Three additional files appear unconditionally because the kernel always tracks them, even with no controller enabled: cpu.stat (CPU accounting in microseconds), and cpu.pressure, memory.pressure, io.pressure — the PSI files described later in the chapter.

Controller-specific files (like memory.max, cpu.weight, pids.max) appear only after the parent enables that controller in cgroup.subtree_control. To enable more for demo, write the diff to the parent — in this case /sys/fs/cgroup itself:

echo "+memory +pids" | sudo tee /sys/fs/cgroup/cgroup.subtree_control > /dev/null
ls /sys/fs/cgroup/demo/ | grep -E '^memory\.|^pids\.' | head
# memory.current
# memory.events
# memory.high
# memory.low
# memory.max
# memory.peak
# memory.stat
# memory.swap.current
# pids.current
# pids.events
# pids.max

Enabling a controller for children does not enable it for the cgroup itself — that is what "top-down" means in practice. The kernel docs phrase it as: a controller is propagated into a cgroup's resource files by the parent's subtree_control, and is propagated out of that cgroup to its descendants by its own subtree_control. A cgroup with no children has no reason to enable anything in its subtree_control.

**Required work**. From the cgroup text, list every file name starting with "memory." that is shown in the output under the ls command.

**Data for analysis**.
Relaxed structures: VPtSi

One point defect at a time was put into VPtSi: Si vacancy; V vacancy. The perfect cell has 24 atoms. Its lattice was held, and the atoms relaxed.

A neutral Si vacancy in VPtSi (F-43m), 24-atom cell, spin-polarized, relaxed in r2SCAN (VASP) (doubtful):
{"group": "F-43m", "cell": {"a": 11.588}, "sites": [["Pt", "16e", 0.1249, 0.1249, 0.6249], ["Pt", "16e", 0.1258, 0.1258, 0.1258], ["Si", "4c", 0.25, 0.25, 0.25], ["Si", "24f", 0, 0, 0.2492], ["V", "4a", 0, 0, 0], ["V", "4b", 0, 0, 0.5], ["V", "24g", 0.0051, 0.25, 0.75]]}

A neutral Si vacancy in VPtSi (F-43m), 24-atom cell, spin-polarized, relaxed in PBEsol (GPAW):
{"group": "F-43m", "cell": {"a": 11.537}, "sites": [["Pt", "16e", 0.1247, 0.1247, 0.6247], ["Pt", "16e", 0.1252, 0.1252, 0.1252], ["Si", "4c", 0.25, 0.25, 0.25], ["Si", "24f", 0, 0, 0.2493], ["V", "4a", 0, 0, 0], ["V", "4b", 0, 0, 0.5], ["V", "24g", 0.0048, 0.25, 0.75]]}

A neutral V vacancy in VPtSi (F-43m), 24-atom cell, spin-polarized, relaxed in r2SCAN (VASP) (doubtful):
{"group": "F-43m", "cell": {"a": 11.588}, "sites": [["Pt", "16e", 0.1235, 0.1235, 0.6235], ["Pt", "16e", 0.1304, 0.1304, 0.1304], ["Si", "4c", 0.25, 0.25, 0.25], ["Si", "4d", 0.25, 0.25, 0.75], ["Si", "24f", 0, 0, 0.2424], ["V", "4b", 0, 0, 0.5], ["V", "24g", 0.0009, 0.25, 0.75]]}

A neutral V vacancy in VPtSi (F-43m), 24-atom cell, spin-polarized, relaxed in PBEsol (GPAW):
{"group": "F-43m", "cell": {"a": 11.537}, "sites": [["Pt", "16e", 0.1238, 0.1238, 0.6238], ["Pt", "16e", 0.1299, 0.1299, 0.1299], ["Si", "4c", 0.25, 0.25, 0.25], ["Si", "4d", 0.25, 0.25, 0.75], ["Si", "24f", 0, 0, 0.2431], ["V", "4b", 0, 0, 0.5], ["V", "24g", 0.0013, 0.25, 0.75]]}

**Final answer**.
memory.current
memory.events
memory.high
memory.low
memory.max
memory.peak
memory.stat
memory.swap.current